Kaba left Senegal Oct. 25 and traveled 17 days through the Sahara desert, crossing Mali, Burkina Faso and Niger to reach Libya, where he said he worked as a mason for about a month to fund the voyage to southern Europe. Libyan police arrested him on Dec. 15 for being in the country illegally.
Aside from the dangerous sea route, immigrants now face the possibility of being captured by feuding groups before they can make the crossing. Some smugglers have abandoned migrants in Libya or at sea after taking their money. More than 200,000 people from Africa and the Middle East have been repatriated from Libya since 2011, according to the IOM.
The police took Kaba’s documents, some of his clothes and stole his money, Kaba said. Authorities fed five people once a day with food that was meant for three inmates, he said.
Another 270 Senegalese in the prison in northwest Libya started the trip home March 5, taking buses to the Tunisian border, according to the IOM. They may arrive in Senegal next week. More than 130,000 people, mostly from Eritrea and Syria, made the journey across the Mediterranean to Italy last year, according to the Italian government and IOM. About 4 percent were from Senegal.
About 500 Senegalese attempted to cross in to Italy by sea last month, according to the IOM. Only Somalia, Eritrea and Gambia had more citizens attempt the journey.
“The conditions they were living in were very bad,” said Jo-Lind Roberts, the IOM’s director in Senegal, after meeting with repatriated migrants. “Compared to migrants I’ve spoken with six or eight months ago, there’s possibly more fear” about the journey now, she said.
Immigrants use Libya as a transit point because of its proximity to Europe and its porous borders. About 300 have died this year trying to cross the Mediterranean, according to the IOM. Last year, 3,000 died in the crossing.
Jamal Zubita, head of Libya’s foreign media office and a leader in Misrata, didn’t answer calls to his mobile phones. Saleh Abu Dabus, an official at the immigration center in Misrata, said by phone that about 800 immigrants are being held in Misrata for being illegally in the country. At least 200 were sent back to Senegal through Tunisia last week, he said.
Fighting between militias in the west in the Libyan capital of Tripoli and in the east in Benghazi has left much of the country of about 7 million people in disarray and without control over government services such as policing and immigration. This has compounded the danger for migrants, Salah al-Din, a spokesman for the Red Cross, said.

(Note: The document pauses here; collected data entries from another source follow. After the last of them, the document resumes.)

Estimates, from a fitted model

# ML-estimated linear thermal expansion coefficient [10⁻⁶/K]; ML-estimated Debye θ [K]
Si1.97Ge0.03N2O | 2.7 841
K4Yb2Zr2Mo2O15 | 10.0 387
K4ZnCl6 | 36.1 210
Gd0.9Lu0.1 (Fm-3m) | 11.8 172
LaCr0.61Mg0.39O3 | 9.9 472
Zr2AsS | 9.7 393
Al4O12Sn3 | 5.9 607
Nb6PSb3O25 | 3.9 447
BaMg(SiO3)2 | 10.9 475
YTa0.25Sb0.75O4 | 7.0 483
VCoSn | 9.6 398
H3GaCN | 24.0 298
Zn0.16Ni0.84O | 11.4 570
Mg3In2Ag2W3S16 | 12.2 227
Sb2S5 | 17.6 207
RbLi3GeO4 | 19.6 435
Nb0.98Hf0.02 | 7.5 267
Fe1.945P0.0263V0.0066O3 | 9.8 571
TaC0.9408N0.0392 | 7.0 590
Fe2(MoO3)3 | 7.6 430
K0.6Li0.4 | 55.4 135
Lu2Hf2O7 | 8.6 444
Li0.4I0.6 | 51.2 144
Bi3N | 15.2 148
La0.86Sc0.14N | 9.7 380
BaZn(CO3)2 | 16.9 363
K0.9Na0.1LiBeF4 | 27.4 365
CsAlSeO4 | 21.2 264
Sr3O4 | 13.9 379
Mo0.9903Nb0.0097 | 5.2 455
MgTi3NiHgO9 | 8.9 490
Ba4.9Ca0.1P9 | 12.9 254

Egypt warned immigrants this week not to head to Libya for work or as a transit point because of the “proliferation of armed terrorist groups and the imminent dangers,” the Foreign Ministry said in an e-mailed statement. The Islamic State released a video last month where it showed the purported beheading of 21 Coptic Christian workers from Egypt in Libya.
While the economy in Senegal expanded 3.5 percent last year, unemployment is 26 percent, according to the government. More than 100,000 Senegalese have left the nation of 14 million people in the past five years because of a lack of jobs, Sory Kaba, who manages Senegal’s foreign ministry’s program for citizens abroad, said in an interview.
Senegal has a gross domestic product of about $1,000 per capita, below the $4,808 per capita figure in Bulgaria, the lowest of the 28 European Union members, according to data compiled by Bloomberg.
Norway and the European Union are financing the return of the Senegalese immigrants, which is being coordinated by the governments of Libya, Tunisia and Senegal. The IOM is working to repatriate migrants from Burkina Faso, Gambia, Mali, Togo and Sudan from Libya.
At Dakar’s airport, the 130 men clutched white plastic bags with food, toiletries and an envelope of cash from the Senegalese government. Kaba, who made the first calls for help from the Libyan jail, told others not to make the same mistake.
“I would advise them not to go,” he said as he waited to have his papers stamped. “In Libya, there is a lot of aggression.”